Repealing the Rent Control Act
In a just society, the ruling authority must decide what is
right when allocating wealth to its individual citizens. The same
ruling authority does this by intervening with the inner workings of a
marketplace to uphold its fundamental values and ideals. The aim of
government intervention is to create a just society that will reflect
the people's values. Governing bodies do this by establishing laws
that enforce fairness or 'equity'. The Ontario government passed the
Rent Control Act in 1975. The law levels the playing field between
landlords and tenants. New units are exempt from controls for their
first five years after which the controls are put into place. The
controls put a ceiling on annual rent increases. Under current law, a
landlord may only increase a tenants' rent by 2% plus inflation.1 As
with all other markets, the housing market is based on supply and
demand. If the nature of the market were allowed to take its course,
then the price of housing would become unaffordable for most citizens.

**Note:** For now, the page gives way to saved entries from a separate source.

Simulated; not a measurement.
{"formula": "SrNi4Bi12", "space_group": "Im-3", "property": "relaxed structure and formation energy", "method": {"name": "r²SCAN+rVV10", "program": "dft", "known_error": "On compounds with a large volume per atom in our tests, it missed measured formation enthalpies by 0.06 eV per atom and volumes by 1.7% on average. Its competing phases and elements may have used any of our builds. Put on one zero, their energies agreed within 0.13 meV per atom in nine of ten, but about one magnetic run in fifty ended in another state."}, "notes": ["A learned potential took the relaxation's first steps, and DFT finished it. No distortion of lower symmetry was looked for, except any that an order of spins or orbitals brings, so the crystal may be unstable against one.", "The values with spin–orbit coupling rest on a further run, with no atom moved. All the others leave it out. In our tests on four compounds of Pb, formation energies lay 0.12 eV per atom below measured enthalpies on average without the coupling, and 0.03 below with it.", "The hull is built from a list of measured and predicted phases of these elements, in the same method. Most of those were relaxed by a learned potential and then loosely by DFT, which in a few left the potential's cell as it was.", "In our tests the cohesive energies of 22 transition metals missed by 0.4 eV per atom on average, and a compound carries its elements' errors in proportion.", "Without spin–orbit coupling, which lowers free atoms of Tl, Pb, Bi and Po, the cohesive energy is too high.", "The states at the Fermi level are averaged over about 0.1 eV.", "Our list of phases has no other structure of this formula, so none was compared."], "structure": {"cell": {"a": 9.632}, "sites": [["Sr", "2a", 0, 0, 0], ["Ni", "8c", 0.25, 0.25, 0.25], ["Bi", "24g", 0, 0.1644, 0.3333]], "relaxed_in": "r²SCAN+rVV10", "before_relaxation": {"source": "a calculated one from the Alexandria database", "space_group": "Im-3", "cell": {"a": 9.763}, "sites": [["Sr", "2a", 0, 0, 0], ["Ni", "8c", 0.25, 0.25, 0.25], ["Bi", "24g", 0, 0.1652, 0.3325]]}}, "values": {"formation_energy_eV_per_atom": -0.12, "energy_above_hull_meV_per_atom": 10, "cohesive_energy_eV_per_atom": 3.19, "band_gap_eV": 0.0, "states_at_fermi_level_per_eV_per_atom": 0.52, "unenhanced_sommerfeld_coefficient_mJ_per_K2_per_mol_of_atoms": 1.23, "density_g_per_cm3": 10.52, "volume_Å3_per_atom": 26.28, "magnetic_order": "none", "formation_energy_with_spin_orbit_eV_per_atom": -0.078, "band_gap_with_spin_orbit_eV": 0.0, "states_at_fermi_level_with_spin_orbit_per_eV_per_atom": 0.58, "dimensions_of_bonding": 3, "is_polar": false, "nearest_neighbours_Å": {"Ni–Bi": 2.67, "Sr–Bi": 3.58}, "neighbours": {"Sr": "12 Bi at 3.58 Å [icosahedron]", "Ni": "6 Bi at 2.67 Å [octahedron, angles 85 to 95°]", "Bi": "2 Ni at 2.67 Å (129° apart), 2 Bi at 3.17 and 3.21 Å and 1 Sr at 3.58 Å"}, "lowest_mixture_of_other_formulas": [{"formula": "NiBi2", "space_group": "Pnnm", "share_of_atoms": 0.706, "formation_energy_eV_per_atom": -0.003, "structure_is_by_analogy": true}, {"formula": "SrBi2", "space_group": "P2_1/m", "share_of_atoms": 0.176, "formation_energy_eV_per_atom": -0.726, "structure_is_by_analogy": true}, {"formula": "Bi", "share_of_atoms": 0.118}], "energy_above_that_mixture_meV_per_atom": 10}, "notes_on_the_results": {"notes": ["The formation energy is relative to fcc Sr (ferromagnetic in r²SCAN+rVV10, unlike the real metal; the moments lower that metal by about 8 meV per Sr atom), ferromagnetic fcc Ni and rhombohedral Bi.", "The relaxed crystal is itself among the listed phases, one from Alexandria.", "No lower state came from starting with parallel or opposed spins. The first, coarse run had moments, which died in the relaxation."]}, "run_times": {"relaxation_and_ground_state": ["The learned potential PET-OMat, first guess at the structure, which DFT may not use (17 atoms): 8 s on 4 vCPUs (AMD EPYC).", "r²SCAN+rVV10 single point, 6 runs (17 atoms): from 9 s (108 k-points, light settings) to 86 s (6×6×6 k-mesh) on 4 vCPUs, summing to 3.0 min.", "r²SCAN+rVV10 single point, 3 runs (spin-polarised, light settings): from 6 s (17 atoms, 5×5×5 k-mesh) to 21 s (34 atoms, 54 k-points) on 16 vCPUs (AMD EPYC), summing to 41 s.", "r²SCAN+rVV10 single point (17 atoms, 5×5×5 k-mesh, spin-polarised, light settings): 4 s on one H100 GPU.", "r²SCAN+rVV10 relaxation (17 atoms, 5×5×5 k-mesh, spin-polarised, 5 steps): 4 s on one H100 GPU.", "r²SCAN+rVV10 relaxation (17 atoms, 5×5×5 k-mesh, spin-polarised, 5 steps): 58 s on 4 vCPUs (Intel Xeon Platinum 8488C).", "r²SCAN+rVV10 single point with band energies (17 atoms, 5×5×5 k-mesh, bands at 35 k-points): 57 s on 4 vCPUs (Intel Xeon Platinum 8259CL).", "r²SCAN+rVV10 single point with density of states (17 atoms, 4×4×4 k-mesh, 8×8×8 k-mesh for the density of states): 20 s on 4 vCPUs (Intel Xeon 6975P-C).", "r²SCAN+rVV10+SOC single point with density of states (17 atoms, 4×4×4 k-mesh, 8×8×8 k-mesh for the density of states): 37 s on 16 vCPUs (Intel Xeon).", "Together these used 42 vCPU-minutes and 8 s of an H100."]}}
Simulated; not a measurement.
{"formula": "Nb4GaSnC2", "space_group": "P-6m2", "property": "electron–phonon coupling and superconductivity", "method": {"name": "Harmonic phonons and their coupling to the electrons by linear response in PBEsol, with spin–orbit coupling, and then the isotropic Eliashberg equations, with an assumed μ* of 0.13, the conventional value (arXiv:cond-mat/9604124), which we take at the phonons' root mean square energy", "program": "dft", "known_error": "In our tests on 11 heavy superconductors it gave 0.4 to 3.4 times the measured transition temperatures, and typically 0.8 times."}, "notes": ["The mesh of phonons stands for a supercell 13 Å wide. The electrons' smearing of 0.4 eV, with which the phonons were calculated, can hide a weak charge-density wave. For the sums over the Fermi surface, the phonons and their coupling were interpolated onto a much denser mesh.", "Our own script gets the gap at 0 K, which is Δ and not 2Δ, from the isotropic transition by Mitrović's fit, the coherence length from that gap, and the penetration depth from λ and the plasma energy, as means over directions for a crystal without defects.", "It's in PBEsol since we don't run r²SCAN's linear response with spin–orbit coupling."], "caution": "Some of these results are doubtful; see the notes after them.", "structure": {"cell": {"a": 3.198, "c": 13.68}, "sites": [["Nb", "2g", 0, 0, 0.3294], ["Nb", "2h", "1/3", "2/3", 0.1561], ["Ga", "1a", 0, 0, 0], ["Sn", "1d", "1/3", "2/3", 0.5], ["C", "2i", "2/3", "1/3", 0.2426]], "relaxed_in": "r²SCAN", "starting_structure": "a calculated one from the Open Quantum Materials Database"}, "values": {"electron_phonon_coupling_lambda": 0.48, "lambda_by_the_element_that_moves": {"Nb": 0.28, "Ga": 0.07, "Sn": 0.06, "C": 0.07}, "three_lowest_branches_share_of_lambda_percent": 15, "most_strongly_coupled_share_of_the_zone_that_gives_half_of_lambda_percent": 44, "superconducting_temperature_K": 1.3, "superconducting_temperature_at_other_mu_star_K": {"0.10": 2.4, "0.16": 0.65}, "superconducting_temperature_anisotropic_K": 1.6, "superconducting_temperature_by_mcmillans_formula_K": 1.6, "superconducting_temperature_by_allen_and_dynes_formula_K": 1.6, "superconducting_gap_meV": 0.2, "gap_spread_percent": 57, "london_penetration_depth_nm": 51, "coherence_length_nm": 370, "sommerfeld_coefficient_with_phonon_enhancement_mJ_per_K2_per_mol_of_formula_units": 13, "states_of_both_spins_at_fermi_level_per_eV_per_atom": 0.46, "plasma_energy_eV": 4.7, "root_mean_square_fermi_speed_1e6_m_per_s": 0.52, "coupling_weighted_logarithmic_mean_phonon_energy_meV": 24, "coupling_weighted_root_mean_square_phonon_energy_meV": 35, "lambda_times_mean_square_phonon_energy_meV2": 590, "phonon_energy_below_which_half_of_lambda_lies_meV": 23, "highest_phonon_energy_meV": 81}, "ground_state": {"method": "r²SCAN", "program": "dft", "energy_above_hull_meV_per_atom": 9, "magnetic_order": "none"}, "notes_on_the_results": {"notes": ["The values aren't for the structure given, but for the one to which it relaxes again in PBEsol without spin–orbit coupling, where its volume is 2.1% smaller.", "The anisotropic transition temperature is from equations that let the gap vary over the Fermi surface, and follow the density of states away from the Fermi level. At a quarter of that temperature, the middle 90% of the states at the Fermi level have gaps of 0.16 to 0.29 meV, a spread of 57% of their mean.", "With an eighth of the points on the mesh for the Fermi surface, λ comes out within 1%, and the transition within 0.1 K. The full mesh's density of states is within 3% of the converged one. The phonons' own mesh wasn't refined. At q = (0, 0, 0.5) and q = (0.5, 0, 0.5) in the reciprocal axes of the cell that is given, where a distortion would double the primitive cell, the phonons are merely interpolated, so an instability there could be missed."]}, "run_times": {"this_property": ["PBEsol single point, 2 runs (8 atoms): 6 s (98 k-points) and 17 s (1,024 k-points) on 4 vCPUs (Intel Xeon).", "PBEsol relaxation, 2 runs (8 atoms, 5 steps): 15 s (432 k-points) and 22 s (1,024 k-points) on 4 vCPUs (Intel Xeon).", "PBEsol+SOC DFPT electron–phonon coupling with its ground state, Boltzmann resistivity and Eliashberg equations (8 atoms, 432 k-points, 16-point q-mesh, 8,192-point fine k- and q-mesh): 56 min on 60 vCPUs (Intel Xeon).", "Together these used 56 vCPU-hours."]}}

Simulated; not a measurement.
{"formula": "Tl2VF6", "space_group": "C2/m", "property": "electric field gradients and quadrupole couplings", "method": {"name": "r²SCAN+U (U = 1 eV on V)", "program": "dft", "known_error": "In our tests on 74 crystals, none a known magnet or with a U, 83 quadrupole couplings lay typically 10% from the measured ones, but small ones can be far off, and in four salts with nearly degenerate d orbitals Fe's Mössbauer splittings were mostly 1.6 to 3 times too large."}, "notes": ["The gradients are for atoms at rest. Vzz is the tensor's principal value of largest size. A coupling is the size of eQVzz/h, for the isotope's tabulated quadrupole moment Q (Stone, IAEA, INDC(NDS)-0833, 2021). A site's number counts its element's sites in the structure's order.", "Spin–orbit coupling is left out, which can move the gradients at and beside Tl. In our tests it moved some heavy elements' by next to nothing, and Bi's in Bi₂Se₃ by over half.", "We haven't compared a gradient at Tl with measurement, so the known error doesn't cover it.", "The gradients are those of the magnetic state, whose order, uneven filling of the orbitals or slight distortion can give a site a gradient or an asymmetry that the structure's symmetry forbids. Where it makes a site's atoms differ, the largest is given. An NQR line leaves out the hyperfine field of that order, which would split it.", "The remaining notes are on the crystal's structure and ground state.", "In our tests on five chlorides and bromides, the gap in r²SCAN with a U was up to 1.5 eV too narrow. We have tested no fluoride, whose gap may be several eV too narrow.", "r²SCAN+U can choose the wrong magnetic order, or give one to a crystal that really has none.", "A U can give moments to a compound with one d electron that really has none, as it does the metal SrVO₃, and VO₂, whose ions really pair."], "caution": "Some of these results are doubtful; see the notes after them.", "values": {"sites": {"Tl": {"Vzz_1e21_V_per_m2": -1.59, "asymmetry": 0.91}, "V": {"Vzz_1e21_V_per_m2": 8.73, "asymmetry": 0.14, "Vzz_axis": "at 13° to its shortest bond (to F)", "isotope": "51V", "quadrupole_coupling_size_MHz": 11.0, "highest_NQR_line_MHz": 2.35}, "F1": {"Vzz_1e21_V_per_m2": 5.67, "asymmetry": 0.3}, "F2": {"Vzz_1e21_V_per_m2": 7.04, "asymmetry": 0.63}}}, "structure": {"cell": {"a": 10.049, "b": 5.974, "c": 4.767, "beta": 90}, "sites": [["Tl", "4i", 0.3379, 0, 0.6977], ["V", "2a", 0, 0, 0], ["F", "4i", 0.1429, 0, 0.2314], ["F", "8j", 0.084, 0.2261, 0.7923]], "relaxed_in": "r²SCAN+U (U = 1 eV on V)", "starting_structure": "a calculated one from the Open Quantum Materials Database"}, "ground_state": {"method": "r²SCAN+U", "program": "dft", "energy_above_hull_meV_per_atom": 0, "magnetic_order": "ferromagnetic", "kind_of_order_is_decided_in_this_method": false}, "notes_on_the_results": {"notes": ["By Löwdin's projections, V's d orbitals hold 2.93 electrons, and dxy + dx²−y² − (dxz + dyz)/2 − dz² is +0.67, with z along the axis of Vzz. These counts move charge from anions to cations, so they compare only between sites with like neighbours, and to about 0.03 electron. A positive imbalance makes Vzz more positive, but uneven p orbitals, which aren't counted, often outweigh it.", "Where the asymmetry is near 1, Vzz's sign and axis say little.", "The remaining notes are on the crystal's structure and ground state.", "The magnetic order is undecided, since the lowest states are too close to rank with confidence.", "The gap depends on the order: in r²SCAN+U and on the same k-points, another state, with opposed spins and no net moment, has a gap that is 0.10 eV wider.", "The electrons with a U may settle in several states, and this is the lowest that a search found in this cell."]}, "run_times": {"this_property": ["r²SCAN+U single point with electric field gradients (9 atoms, 256 k-points, spin-polarised): 18 s on 16 vCPUs (Intel Xeon).", "r²SCAN+U single point (9 atoms, 256 k-points, spin-polarised): 18 s on 16 vCPUs (Intel Xeon).", "Together these used 9.6 vCPU-minutes."]}}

An unfair situation would be created where power and money would be
disproportionately appropriated to land owners. Rent control laws were
established by previous governments to protect society and its people
from inflated and uncontrollable housing costs. The Harris government
now wants to repeal these laws. On June 25 the Minister of Housing,
Al Leach, released a policy paper outlining the changes that are to be
made to Ontario's rent laws. Conservative legislators plan to pass the
proposed 'Tenant Protection Act' in the fall. The omnibus legislation
will rescind the Rent Control Act, the Landlord and Tenant Act, the
Rental Housing Protection Act, Residents' Rights Act, the Land Lease
Statute Amendment Act, the Vital Services Act.2 The most objectionable
change allows the act to lift controls off vacant units. The 3.2
million renters in Ontario are very concerned about the changes.3 The
housing ministry will accept written submissions from the public until
August 30. Public hearings are also planned in hope that they will
ease the transition. However, most people are indignant towards the
idea. Changing the rent control laws would be detrimental to society
as they threaten citizens' positive right to affordable housing, harm
their mobility rights and increase the gap between the rich and the
The proposed 'Tenant Protection Act' assaults peoples' right
to affordable housing. If people are to adhere to a basic standard of
living, then the cost of their homes must be affordable. But what
exactly is affordable? The Ministry of Housing released a report
stating that 70,000 Toronto house holds (20% of the city's population)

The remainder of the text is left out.